* _Action item_: According to the court decision on François Sebucocero's application for judicial review, during which months and years did the applicant begin and finish working as a police officer?

* _Text block_:
##########

Citation: 2012 FC 1408

[UNREVISED ENGLISH CERTIFIED TRANSLATION]

Ottawa, Ontario, November 30, 2012

PRESENT: The Honourable Mr. Justice Simon Noël 

 

BETWEEN:

 

 

FRANÇOIS SEBUCOCERO

 

 

 

Applicant

 

and

 

 

 

THE MINISTER OF CITIZENSHIP

AND IMMIGRATION

 

 

 

Respondent

 

 

 

 

 

         REASONS FOR JUDGMENT AND JUDGMENT

 

[1]               This is an application for judicial review of a decision by the Refugee Protection Division [“the RPD”] of the Immigration and Refugee Board dated January 27, 2012, pursuant to subsection 72(1) of the Immigration and Refugee Protection Act, SC 2001, c 27 [“the IRPA”]. The panel determined that François Sebucocero was neither a Convention refugee under section 96 nor a person in need of protection under section 97 of the IRPA.

 

I.          Facts

[2]               The applicant is a citizen of Rwanda. He worked as a police officer from September 2000 to January 2009. He then became a merchant.

 

[3]               In March 2009, he testified before the Court of Gacaca Jurisdiction [“Gacaca Court”] against five people accused of genocide who were sentenced to general work in the community.

 

[4]               Towards the end of March 2009, some individuals threw stones at the applicant’s house, and he received a written death threat. He gave a statement to the police, who investigated the matter. No arrests were made following this incident.

 

[5]               On April 15, 2009, the applicant was attacked again because of his testimony before the Gacaca Court. The police failed to find the two assailants, and given that the attack occurred at night, it was hard for the applicant to identify them. The applicant again filed a complaint with the police.

 

[6]               In the night of May 10, 2009, the police rang at the applicant’s door to inform him that his car had been set on fire. No arrests were made following this incident. The applicant therefore decided to leave Rwanda since he felt that the Rwandan state was unable to protect him and that his life could be in danger. The applicant alleges that he is at an even greater risk because he testified against people involved in the genocide and because he worked as a police officer in the past.

 

[7]               On May 26, 2009, he left Rwanda for the United States on a visa. A few days later, he arrived in Canada and claimed refugee protection at the border.

 

II.        Decision under review

[8]               The RPD determined that the applicant is neither a Convention refugee nor a person in need of protection.

 

[9]               The RPD was satisfied as to the applicant’s identity and found his testimony to be direct and clear. The applicant is therefore credible with respect to his story.

 

[10]           At the end of the hearing, the applicant expressed fear about his eventual return to Rwanda since, in his opinion, Rwandan authorities might interpret his having travelled abroad for a long period as proof of his opposition to them. Moreover, given that he is abroad, he would not be available for them if ever they asked him to do something.

##########

* _Entries supplied_:
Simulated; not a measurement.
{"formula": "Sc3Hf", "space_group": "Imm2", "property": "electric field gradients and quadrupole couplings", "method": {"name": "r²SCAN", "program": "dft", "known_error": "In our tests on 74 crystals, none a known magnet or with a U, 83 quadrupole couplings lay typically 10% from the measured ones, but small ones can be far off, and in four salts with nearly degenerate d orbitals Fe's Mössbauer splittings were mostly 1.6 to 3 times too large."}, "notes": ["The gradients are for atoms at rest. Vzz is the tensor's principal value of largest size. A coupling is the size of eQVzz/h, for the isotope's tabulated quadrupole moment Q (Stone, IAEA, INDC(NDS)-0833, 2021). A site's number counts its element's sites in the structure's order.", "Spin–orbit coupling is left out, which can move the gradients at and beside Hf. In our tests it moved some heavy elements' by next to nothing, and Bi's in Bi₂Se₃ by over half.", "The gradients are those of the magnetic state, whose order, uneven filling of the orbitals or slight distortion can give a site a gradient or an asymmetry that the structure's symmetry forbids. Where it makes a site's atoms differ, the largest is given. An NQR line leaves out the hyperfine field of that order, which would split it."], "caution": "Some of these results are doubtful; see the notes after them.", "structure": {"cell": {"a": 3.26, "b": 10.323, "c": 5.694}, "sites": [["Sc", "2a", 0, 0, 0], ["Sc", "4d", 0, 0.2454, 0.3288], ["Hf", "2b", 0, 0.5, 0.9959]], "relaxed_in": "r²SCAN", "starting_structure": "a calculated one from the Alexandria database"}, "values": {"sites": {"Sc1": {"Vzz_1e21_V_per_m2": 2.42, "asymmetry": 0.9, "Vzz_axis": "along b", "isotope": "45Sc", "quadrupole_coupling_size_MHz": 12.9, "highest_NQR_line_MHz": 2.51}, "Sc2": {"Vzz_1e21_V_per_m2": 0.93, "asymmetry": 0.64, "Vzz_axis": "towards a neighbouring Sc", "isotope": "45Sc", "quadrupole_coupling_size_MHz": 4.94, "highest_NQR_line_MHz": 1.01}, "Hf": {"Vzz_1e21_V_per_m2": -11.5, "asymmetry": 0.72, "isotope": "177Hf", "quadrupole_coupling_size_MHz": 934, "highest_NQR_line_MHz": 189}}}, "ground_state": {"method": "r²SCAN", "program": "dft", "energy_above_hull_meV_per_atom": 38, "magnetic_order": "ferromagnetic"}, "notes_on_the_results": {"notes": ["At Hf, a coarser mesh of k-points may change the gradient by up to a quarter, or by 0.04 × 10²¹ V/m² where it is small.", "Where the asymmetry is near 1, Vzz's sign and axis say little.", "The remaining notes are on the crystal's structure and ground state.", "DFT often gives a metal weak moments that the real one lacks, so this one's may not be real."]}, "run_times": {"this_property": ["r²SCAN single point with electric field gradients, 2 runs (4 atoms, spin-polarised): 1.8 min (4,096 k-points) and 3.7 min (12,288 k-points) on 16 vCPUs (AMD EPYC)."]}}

##########

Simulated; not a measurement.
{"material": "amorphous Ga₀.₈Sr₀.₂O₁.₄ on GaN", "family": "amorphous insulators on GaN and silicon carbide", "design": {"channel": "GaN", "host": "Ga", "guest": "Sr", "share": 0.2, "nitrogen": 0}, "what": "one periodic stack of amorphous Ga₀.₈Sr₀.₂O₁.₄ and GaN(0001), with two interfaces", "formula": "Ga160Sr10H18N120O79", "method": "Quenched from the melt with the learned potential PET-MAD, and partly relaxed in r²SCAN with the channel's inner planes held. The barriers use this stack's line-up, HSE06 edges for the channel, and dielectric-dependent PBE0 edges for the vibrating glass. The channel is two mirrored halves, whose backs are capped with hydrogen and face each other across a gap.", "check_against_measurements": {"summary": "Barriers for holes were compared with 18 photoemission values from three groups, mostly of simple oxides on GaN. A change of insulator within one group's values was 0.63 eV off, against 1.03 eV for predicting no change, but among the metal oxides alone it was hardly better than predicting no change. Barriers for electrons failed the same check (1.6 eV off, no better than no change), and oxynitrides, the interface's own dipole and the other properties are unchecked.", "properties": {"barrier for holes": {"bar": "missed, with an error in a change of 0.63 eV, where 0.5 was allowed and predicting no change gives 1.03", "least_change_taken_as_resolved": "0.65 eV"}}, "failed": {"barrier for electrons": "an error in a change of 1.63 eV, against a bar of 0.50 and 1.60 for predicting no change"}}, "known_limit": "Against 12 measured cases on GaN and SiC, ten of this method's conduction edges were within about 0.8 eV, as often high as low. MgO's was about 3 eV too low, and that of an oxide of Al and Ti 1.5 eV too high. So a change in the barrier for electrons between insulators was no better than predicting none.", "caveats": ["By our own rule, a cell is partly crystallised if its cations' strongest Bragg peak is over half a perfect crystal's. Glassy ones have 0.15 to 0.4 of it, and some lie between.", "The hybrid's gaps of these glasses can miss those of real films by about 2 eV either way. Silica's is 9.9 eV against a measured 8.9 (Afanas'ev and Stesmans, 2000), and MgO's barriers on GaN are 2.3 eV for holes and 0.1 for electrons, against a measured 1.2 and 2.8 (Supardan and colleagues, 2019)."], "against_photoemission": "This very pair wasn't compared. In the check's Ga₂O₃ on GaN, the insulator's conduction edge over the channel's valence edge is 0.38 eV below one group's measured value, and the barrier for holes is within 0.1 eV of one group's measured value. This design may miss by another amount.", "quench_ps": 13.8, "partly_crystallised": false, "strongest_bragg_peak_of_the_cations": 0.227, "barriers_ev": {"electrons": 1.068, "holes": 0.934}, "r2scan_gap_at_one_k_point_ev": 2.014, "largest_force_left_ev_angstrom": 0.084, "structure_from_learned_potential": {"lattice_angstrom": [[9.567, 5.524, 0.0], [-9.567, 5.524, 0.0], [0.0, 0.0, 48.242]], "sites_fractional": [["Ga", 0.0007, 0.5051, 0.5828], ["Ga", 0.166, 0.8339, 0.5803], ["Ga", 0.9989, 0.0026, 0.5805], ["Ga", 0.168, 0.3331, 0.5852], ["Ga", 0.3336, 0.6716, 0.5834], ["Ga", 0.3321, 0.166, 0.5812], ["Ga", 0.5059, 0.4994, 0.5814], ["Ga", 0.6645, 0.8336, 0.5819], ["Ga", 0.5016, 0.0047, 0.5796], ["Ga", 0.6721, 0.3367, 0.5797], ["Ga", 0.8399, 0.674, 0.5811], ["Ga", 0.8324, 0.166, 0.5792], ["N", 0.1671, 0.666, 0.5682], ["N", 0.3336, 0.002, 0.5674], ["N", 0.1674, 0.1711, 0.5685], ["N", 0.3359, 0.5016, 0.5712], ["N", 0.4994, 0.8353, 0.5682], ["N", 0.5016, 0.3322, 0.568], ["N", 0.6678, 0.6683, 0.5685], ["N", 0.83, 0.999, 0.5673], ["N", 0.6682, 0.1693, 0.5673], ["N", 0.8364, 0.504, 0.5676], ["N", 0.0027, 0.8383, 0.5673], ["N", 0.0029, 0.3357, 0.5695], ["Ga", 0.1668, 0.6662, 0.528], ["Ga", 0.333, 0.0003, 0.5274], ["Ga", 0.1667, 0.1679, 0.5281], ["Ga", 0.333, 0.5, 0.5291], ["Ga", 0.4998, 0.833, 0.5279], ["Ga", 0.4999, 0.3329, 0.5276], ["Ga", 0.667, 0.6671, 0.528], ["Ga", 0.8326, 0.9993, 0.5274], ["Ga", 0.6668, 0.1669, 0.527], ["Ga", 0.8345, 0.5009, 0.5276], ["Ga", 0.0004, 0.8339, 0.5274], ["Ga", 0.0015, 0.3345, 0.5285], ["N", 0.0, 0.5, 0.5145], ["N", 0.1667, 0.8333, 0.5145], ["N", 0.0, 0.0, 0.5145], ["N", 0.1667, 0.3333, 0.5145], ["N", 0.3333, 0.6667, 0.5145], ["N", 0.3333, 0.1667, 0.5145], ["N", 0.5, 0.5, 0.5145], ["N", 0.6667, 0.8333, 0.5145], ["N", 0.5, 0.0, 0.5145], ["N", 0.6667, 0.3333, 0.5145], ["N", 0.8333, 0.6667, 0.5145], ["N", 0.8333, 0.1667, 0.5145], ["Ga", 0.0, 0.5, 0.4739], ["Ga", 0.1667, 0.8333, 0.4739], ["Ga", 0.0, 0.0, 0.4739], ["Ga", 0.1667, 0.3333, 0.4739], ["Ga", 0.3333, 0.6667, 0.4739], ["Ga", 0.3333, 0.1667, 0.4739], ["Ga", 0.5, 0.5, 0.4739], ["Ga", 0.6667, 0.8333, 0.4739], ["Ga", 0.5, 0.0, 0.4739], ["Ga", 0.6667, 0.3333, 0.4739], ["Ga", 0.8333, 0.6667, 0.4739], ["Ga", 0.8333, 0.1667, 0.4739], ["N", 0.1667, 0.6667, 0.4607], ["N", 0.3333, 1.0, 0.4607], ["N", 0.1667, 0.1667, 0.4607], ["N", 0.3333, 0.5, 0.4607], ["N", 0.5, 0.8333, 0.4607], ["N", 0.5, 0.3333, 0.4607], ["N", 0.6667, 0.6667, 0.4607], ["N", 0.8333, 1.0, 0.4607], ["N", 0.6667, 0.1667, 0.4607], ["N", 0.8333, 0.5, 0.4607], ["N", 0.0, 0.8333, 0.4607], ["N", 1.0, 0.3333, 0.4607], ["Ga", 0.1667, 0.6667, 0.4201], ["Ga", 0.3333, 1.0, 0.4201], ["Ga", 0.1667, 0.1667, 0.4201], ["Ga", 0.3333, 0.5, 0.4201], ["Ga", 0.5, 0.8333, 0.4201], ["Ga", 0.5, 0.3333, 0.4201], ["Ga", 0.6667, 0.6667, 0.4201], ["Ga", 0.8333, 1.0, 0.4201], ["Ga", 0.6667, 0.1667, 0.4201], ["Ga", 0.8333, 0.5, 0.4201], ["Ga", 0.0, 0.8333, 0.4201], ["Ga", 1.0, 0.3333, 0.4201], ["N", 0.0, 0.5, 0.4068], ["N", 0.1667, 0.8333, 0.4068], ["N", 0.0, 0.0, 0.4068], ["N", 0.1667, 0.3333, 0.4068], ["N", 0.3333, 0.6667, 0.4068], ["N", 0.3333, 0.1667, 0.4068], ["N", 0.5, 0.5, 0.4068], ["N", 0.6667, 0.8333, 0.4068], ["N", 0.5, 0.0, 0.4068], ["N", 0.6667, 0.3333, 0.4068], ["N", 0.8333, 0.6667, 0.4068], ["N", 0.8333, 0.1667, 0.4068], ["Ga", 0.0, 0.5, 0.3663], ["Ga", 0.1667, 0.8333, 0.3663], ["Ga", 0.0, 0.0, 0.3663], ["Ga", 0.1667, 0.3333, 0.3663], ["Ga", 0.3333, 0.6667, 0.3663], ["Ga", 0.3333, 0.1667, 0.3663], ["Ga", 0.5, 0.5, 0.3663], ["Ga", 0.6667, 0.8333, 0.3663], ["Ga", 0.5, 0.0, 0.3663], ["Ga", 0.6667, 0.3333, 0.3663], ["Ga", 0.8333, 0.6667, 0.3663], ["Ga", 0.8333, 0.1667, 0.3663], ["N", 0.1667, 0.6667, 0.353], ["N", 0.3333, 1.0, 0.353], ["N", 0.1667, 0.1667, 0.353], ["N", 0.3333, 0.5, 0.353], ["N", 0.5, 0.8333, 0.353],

##########

* _Written reply_: He began in September 2000 and finished in January 2009.